It has happened to many of us: sending texts that end up being misinterpreted. This confusion usually happens because words were read in a different tone, the lack of social cues making communication more difficult. But we do have a well-known tool that can be of help when correctly used online – emojis. How did they appear and how have they changed online interaction?
A short history of the emoji
The creation of the emoji happened in the late 90s in Japan. Its translation means pictogram or pictograph, the word remaining the same throughout the years and keeping its Japanese origins. The story of the emoji begins with Shigetaka Kurita, who was working for a Japanese mobile company called Docomo. At that time, the company had already made the heart emoji available for their Pocket Bell devices, which were heavily used by the local youth. But there was a desire to create something even bigger – something that can be beneficial for the majority of mobile users and hook them.

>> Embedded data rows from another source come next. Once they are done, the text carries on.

Calculated properties

formula	symmetry	system	theory	remark	result
NZP-type SrZr4P6O24	-	p-type conduction	HSE06 with spin–orbit coupling	The holes are so heavy that they may hop rather than move in bands, which the calculation assumes	thermopower at 600 K for a doping level of 1e+18 cm⁻³ 815 μV/K; thermopower at 600 K for a doping level of 1e+19 cm⁻³ 617 μV/K; thermopower at 600 K for a doping level of 1e+20 cm⁻³ 418 μV/K; thermopower at 600 K for a doping level of 1e+21 cm⁻³ 218 μV/K
ZnCd4S5	#160	p-type conduction	r2SCAN with spin–orbit coupling	-	thermopower at 600 K for a doping level of 1e+18 cm⁻³ 663 μV/K; thermopower at 600 K for a doping level of 1e+19 cm⁻³ 466 μV/K; thermopower at 600 K for a doping level of 1e+20 cm⁻³ 275 μV/K; thermopower at 600 K for a doping level of 1e+21 cm⁻³ 122 μV/K
ScSe2	#12	n-type conduction	r2SCAN with spin–orbit coupling	-	thermopower at 600 K for a doping level of 1e+18 cm⁻³ -643 μV/K; thermopower at 600 K for a doping level of 1e+19 cm⁻³ -445 μV/K; thermopower at 600 K for a doping level of 1e+20 cm⁻³ -251 μV/K; thermopower at 600 K for a doping level of 1e+21 cm⁻³ -88 μV/K
AlBeNa3Si2O8	#18	n-type conduction	r2SCAN with spin–orbit coupling	-	thermopower at 600 K for a doping level of 1e+18 cm⁻³ -493 μV/K; thermopower at 600 K for a doping level of 1e+19 cm⁻³ -298 μV/K; thermopower at 600 K for a doping level of 1e+20 cm⁻³ -124 μV/K
In2CuAgS4	#82	n-type conduction	HSE06 with spin–orbit coupling	-	thermopower at 600 K for a doping level of 1e+18 cm⁻³ -348 μV/K; thermopower at 600 K for a doping level of 1e+19 cm⁻³ -166 μV/K; thermopower at 600 K for a doping level of 1e+20 cm⁻³ -54 μV/K
strontium pyroantimonate (Sr2Sb2O7)	#74	p-type conduction	HSE06 with spin–orbit coupling	-	thermopower at 600 K for a doping level of 1e+18 cm⁻³ 734 μV/K; thermopower at 600 K for a doping level of 1e+19 cm⁻³ 536 μV/K; thermopower at 600 K for a doping level of 1e+20 cm⁻³ 339 μV/K; thermopower at 600 K for a doping level of 1e+21 cm⁻³ 149 μV/K
CaAu2S4O16	#12	p-type conduction	HSE06 with spin–orbit coupling	The holes are so heavy that they may hop rather than move in bands, which the calculation assumes	thermopower at 600 K for a doping level of 1e+18 cm⁻³ 805 μV/K; thermopower at 600 K for a doping level of 1e+19 cm⁻³ 606 μV/K; thermopower at 600 K for a doping level of 1e+20 cm⁻³ 408 μV/K; thermopower at 600 K for a doping level of 1e+21 cm⁻³ 205 μV/K
SnAgLa3S7	#173	n-type conduction	HSE06 with spin–orbit coupling	-	thermopower at 600 K for a doping level of 1e+18 cm⁻³ -654 μV/K; thermopower at 600 K for a doping level of 1e+19 cm⁻³ -456 μV/K; thermopower at 600 K for a doping level of 1e+20 cm⁻³ -264 μV/K; thermopower at 600 K for a doping level of 1e+21 cm⁻³ -96 μV/K
holmium hydride oxide (HoHO)	#216	n-type conduction	HSE	-	thermopower at 600 K for a doping level of 1e+18 cm⁻³ -686 μV/K; thermopower at 600 K for a doping level of 1e+19 cm⁻³ -488 μV/K; thermopower at 600 K for a doping level of 1e+20 cm⁻³ -294 μV/K; thermopower at 600 K for a doping level of 1e+21 cm⁻³ -126 μV/K
Bi2Mg2Sr	#164	p-type conduction	r2SCAN with spin–orbit coupling	The undoped crystal's own electrons and holes change the coefficient by 10 μV/K or more up to 10¹⁸ per cm³ at 600 K and up to 10¹⁹ at 900 K, and the second set's often at heavier doping and lower temperature too. Those values hang on the gap, and on giving electrons and holes the same relaxation time. r2SCAN usually makes a gap too narrow. HSE06 gives these bands a gap of 0.50 eV	thermopower at 600 K for a doping level of 1e+18 cm⁻³ 462 μV/K; thermopower at 600 K for a doping level of 1e+19 cm⁻³ 290 μV/K; thermopower at 600 K for a doping level of 1e+20 cm⁻³ 121 μV/K
Ca4OCl6	P63mc	holes	r2SCAN with spin–orbit coupling	The holes are so heavy that they may hop rather than move in bands, which the calculation assumes	thermopower at 600 K for a doping level of 1e+18 cm⁻³ 817 μV/K; thermopower at 600 K for a doping level of 1e+19 cm⁻³ 619 μV/K; thermopower at 600 K for a doping level of 1e+20 cm⁻³ 421 μV/K; thermopower at 600 K for a doping level of 1e+21 cm⁻³ 225 μV/K
Mo2CaO7	#4	p-type conduction	r2SCAN with spin–orbit coupling	The holes are so heavy that they may hop rather than move in bands, which the calculation assumes	thermopower at 600 K for a doping level of 1e+18 cm⁻³ 864 μV/K; thermopower at 600 K for a doping level of 1e+19 cm⁻³ 665 μV/K; thermopower at 600 K for a doping level of 1e+20 cm⁻³ 467 μV/K; thermopower at 600 K for a doping level of 1e+21 cm⁻³ 268 μV/K
TiKPSe5	#12	n-type conduction	HSE06 with spin–orbit coupling	-	thermopower at 600 K for a doping level of 1e+18 cm⁻³ -670 μV/K; thermopower at 600 K for a doping level of 1e+19 cm⁻³ -472 μV/K; thermopower at 600 K for a doping level of 1e+20 cm⁻³ -273 μV/K; thermopower at 600 K for a doping level of 1e+21 cm⁻³ -69 μV/K
Y3In3ZrSe8	R-3m	electrons	HSE06 with spin–orbit coupling	-	thermopower at 600 K for a doping level of 1e+18 cm⁻³ -338 μV/K; thermopower at 600 K for a doping level of 1e+19 cm⁻³ -382 μV/K; thermopower at 600 K for a doping level of 1e+20 cm⁻³ -192 μV/K; thermopower at 600 K for a doping level of 1e+21 cm⁻³ -73 μV/K
TlI-type tin monosulfide	-	p-type conduction	HSE06 with spin–orbit coupling	-	thermopower at 600 K for a doping level of 1e+18 cm⁻³ 442 μV/K; thermopower at 600 K for a doping level of 1e+19 cm⁻³ 259 μV/K; thermopower at 600 K for a doping level of 1e+20 cm⁻³ 121 μV/K
As2TeSe2	#166	n-type conduction	HSE06 with spin–orbit coupling	-	thermopower at 600 K for a doping level of 1e+18 cm⁻³ -430 μV/K; thermopower at 600 K for a doping level of 1e+19 cm⁻³ -282 μV/K; thermopower at 600 K for a doping level of 1e+20 cm⁻³ -147 μV/K; thermopower at 600 K for a doping level of 1e+21 cm⁻³ -67 μV/K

Computed values

SnS2 (space group R-3m), P = 1 GPa / r2SCAN+D3(BJ) / average electron effective mass: 0.45 m_0
CaLaCd (space group I4mm) / vdW-DF-cx / formation energy from the elements: -0.20 eV per atom
Co4Ni3 (space group I4/mmm) / DFT-r2SCAN / magnetic moment: 1.34 μ_B/atom
C8H4As2 (space group P2_1/c) / TASK / directional harmonic mean hole mass ⟨1/mh*⟩⁻¹: 1.901 m_0
Cr2ZnC (space group R-3m) / DFT-PBEsol / volume per atom: 10.8 Å3/atom
Xe (space group Im-3m) / SCAN (remark: doubtful) / directional harmonic mean hole mass ⟨1/mh*⟩⁻¹: 2.092 m_0
ordered Hf0.5Ti0.5Rh3 (space group P4/mmm), (001) biaxial strain, ε = +2.4% / DFT-HSE06 / theoretical band gap Eg: 0.00 eV
Ni3Pt5Si4 (space group I-42m), I-42m configuration, 58% heteroatomic pairs / LAK (remark: doubtful: it includes the strain energy of another functional's geometry) / relative energy taking the I-42m atomic ordering with 75% unlike-species pairs as zero: 31.49 meV per atom
AgZn5 (space group Cmmm), -1.5% uniaxial deformation along [010] / DFT-HSE06 / volume per atom: 15.3 Å3/atom
VIr2Co (space group Pmmn) / MS-PBEl (remark: doubtful: it includes the strain energy of another functional's geometry) / formation energy from the elements: -0.41 eV per atom
VWGe4 (space group C2/m), biaxially strained by -2.4% in the (100) plane, cell otherwise fixed / SCAN / near-Fermi-level density of states (DOS, window half-width ≈ 0.2 eV): 0.347 states/eV per atom
C4Br6 (space group R-3m), P = 4.5 GPa / rVV10 / average electron effective mass: 0.81 m_0
GeBi6Te10 (space group R-3m), (0001) biaxial strain, ε = -3.6% / revPBE0 / theoretical minimum direct band gap: 1.883 eV
Zr2VSi2 (space group P4/mbm) / DFT-r2SCAN / near-Fermi-level density of states (DOS, window half-width ≈ 0.2 eV): 0.515 states/eV per atom
Rb4BeAsP (space group R3m), on the lattice of Cs4BeAsP / DFT-HSE06 / avg. NN distance rNN: 2.941 angstrom / mean distance between the Rb site and its first-shell neighbors: 4.117 angstrom
SnSi4Ge4C (space group Cm) / DFT-r2SCAN / length of lattice vector a: 20.04 angstrom / b: 3.802 angstrom / cell parameter along the c axis: 5.423 angstrom / D_calc: 4.447 g/cc / avg. NN distance rNN: 2.240 angstrom / β angle of the conventional unit cell: 105.3 degrees
Al3Cu7 (space group Cm) / BEEF-vdW (remark: doubtful: it includes the strain energy of another functional's geometry) / formation energy from the elements: -0.09 eV per atom
CdZn3Te4 (space group I-42m) / DFT-PBEsol / Hill shear modulus: 20.93 GPa / Young's modulus (Voigt–Reuss–Hill average): 54.82 GPa / elastic stiffness constant C11: 65.84 GPa / elastic stiffness constant C12: 39.17 GPa / elastic stiffness constant C13: 39.03 GPa
ilmenite-type MgGeO3 (space group R-3), -1.5% uniaxial strain along [1-100] / mBJ / average electron effective mass: 0.43 m_0
CoAsS (space group P2/m) / DFT-r2SCAN / D_calc: 6.167 g/cc / avg. NN distance rNN: 2.259 angstrom / length of lattice vector a: 4.778 angstrom / b: 3.344 angstrom / cell parameter along the c axis: 5.607 angstrom / β angle of the conventional unit cell: 94.21 degrees [observed: CoAsS (cobaltite, Pca21): density = 6.3 g/cm³]
Ca2Fe2Pb2C (space group C2/m) / DFT-PBEsol / volume per atom: 19.8 Å3/atom
BiGa2FeO6 (space group R3) / MACE-MPA-0 (machine-learned potential) (remark: not the ground state) / Hill shear modulus: 52.56 GPa / Young's modulus (Voigt–Reuss–Hill average): 140.4 GPa / elastic stiffness constant C11: 250.0 GPa / elastic stiffness constant C12: 134.4 GPa / elastic stiffness constant C13: 83.66 GPa / elastic stiffness constant C33: 200.2 GPa
L10 NbIr, +1% uniaxial deformation along [001] / DFT (LDA) / near-Fermi-level density of states (DOS, window half-width ≈ 0.2 eV): 0.852 states/eV per atom / mean magnitude of the group velocity on the Fermi surface: 6.080 10⁵ m/s / σ (uniaxial, tension positive): 3.039 GPa
MoPt2Se5Te (space group Cm) / PET-MAD-S 1.6 (machine-learned potential) (remark: doubtful: it includes the strain energy of another functional's geometry) / formation energy from the elements: -0.38 eV per atom
MnFe4Pt3Ni4 (space group Pmmm) / rMS-RPBEl / magnetic moment: 1.69 μ_B/atom
AgScF4 (space group P4/mmm) / DFT (LDA) / volume per atom: 11.9 Å3/atom
Ag2Cr3NbS8 (space group R-3m), 120-degree spin ordering / DFT-PBEsol / avg. NN distance rNN: 2.393 angstrom
YZnAsO (space group P4/nmm) / DFT-r2SCAN / directional harmonic mean hole mass ⟨1/mh*⟩⁻¹: 0.372 m_0
Ti5Nb4Ir (space group P4/mmm), fixed Ti5Mo4Ir cell / DFT-PBEsol / bulk modulus B0: 205 GPa
PbSi4O9 (space group P-6c2) / TM / volume per atom: 12.0 Å3/atom
CaZnAsI (space group R-3m), strained +3.6% in shear between [1-100] and [0001] / HSE06+D3(BJ) / theoretical band gap Eg: 1.54 eV
Cu6SnGe (space group P4/mmm) / PET-OMat-S (machine-learned potential) (remark: without LO-TO splitting) / top zone-centre optical mode: 200 cm^-1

Kurita wanted to create a technological feature that could easily convey information, but with less word usage. What stands at the base of this creation is the Japanese language, which played an important role. At that time, writing letters in Japanese included longer expressions that showed cordiality and respect towards the receiver. Because emails approached a shorter writing style, some modernly written expressions led to confusion. ‘Emailed expressions’ could have been interpreted by the receiver in many ways. These misunderstandings instigated a need for something that could convey more tone, nuance and emotion to the text. Therefore, Kurita thought of using small images, designing them in such a way so that they could represent commonly used information and familiar facial expressions. This led to the design of a total of 176 emojis that were possible to select within the i-mode platform (also owned by Docomo). The platform was about to be one of the most popular and complex platforms at that time.
Emojis are now coded in a way that they can be used almost all over the world. This happened because Unicode, which supports and standardizes languages throughout code, adopted emojis and indexed them. As it became possible for languages to be written and read around the Internet, starting from 2010, emojis were also “transformed” to be compatible for multiple technologies.
Roles of the emoji and their usage
More than 10 years have passed and most of us use emojis on a daily basis. This is, of course, a captivating happening for communication researchers. Various papers have been published in an attempt to find the whys and hows behind online language use. Riordan (2017a) stated that there are two primary roles of emojis and emoticons: (1) they are communicating affect and (2) they disambiguate the message. The lack of non-verbal cues in texting asks for the help of these on-screen visuals, which have a compensatory role. There are different types of emojis, though. What about the usage of the ones with and without a face? In another study by Riordan (2017b), we are shown that both types of emojis boost positive affect perception. This came as remarkable because the non-face emojis do not depict the expression of an emotion, but rather, objects. Therefore, these tiny images somehow do make us feel better when used right.
The popularity of these small images tells us even more. Reports from Unicode, Facebook and Twitter in the past years, revealed that their Top 10s mostly have emojis with faces. Some of the most frequently used ones in the past years are the face with tears of joy, red heart, loudly crying face and smiling face with heart-eyes. Surprisingly, it seems like the heart has kept its popularity since the Japanese Pocket Bell devices. And it is not only about its usage within text, but we see it as a reaction on other platforms too. It looks like we are fools for giving and receiving online love – or at least we are made to be like that.
Create to better communicate
Whereas emojis are given for people to use, it is also possible to create one yourself. Ever wanted to use an emoji that you could not find on your keyboard? Well, every year, new ones are released and people are given the chance to make a proposal to Unicode with an original idea. The proposal needs to be 10 pages long and it should explain, with strong arguments and being backed up by data, why that design is needed. In an article on Business Insider, Sebastián Delmont, one of the people who had their emojis accepted, gave some advice on making strong proposals. Firstly, the emoji needs to be one “that people will use frequently”. Secondly, it should be “specific enough to warrant a separate image and not general enough to be confused with other things that are not that emoji”. Looking at the emojis accepted for 2020 it seems like an easy job. If you are a creative person, do not hesitate to design one yourself!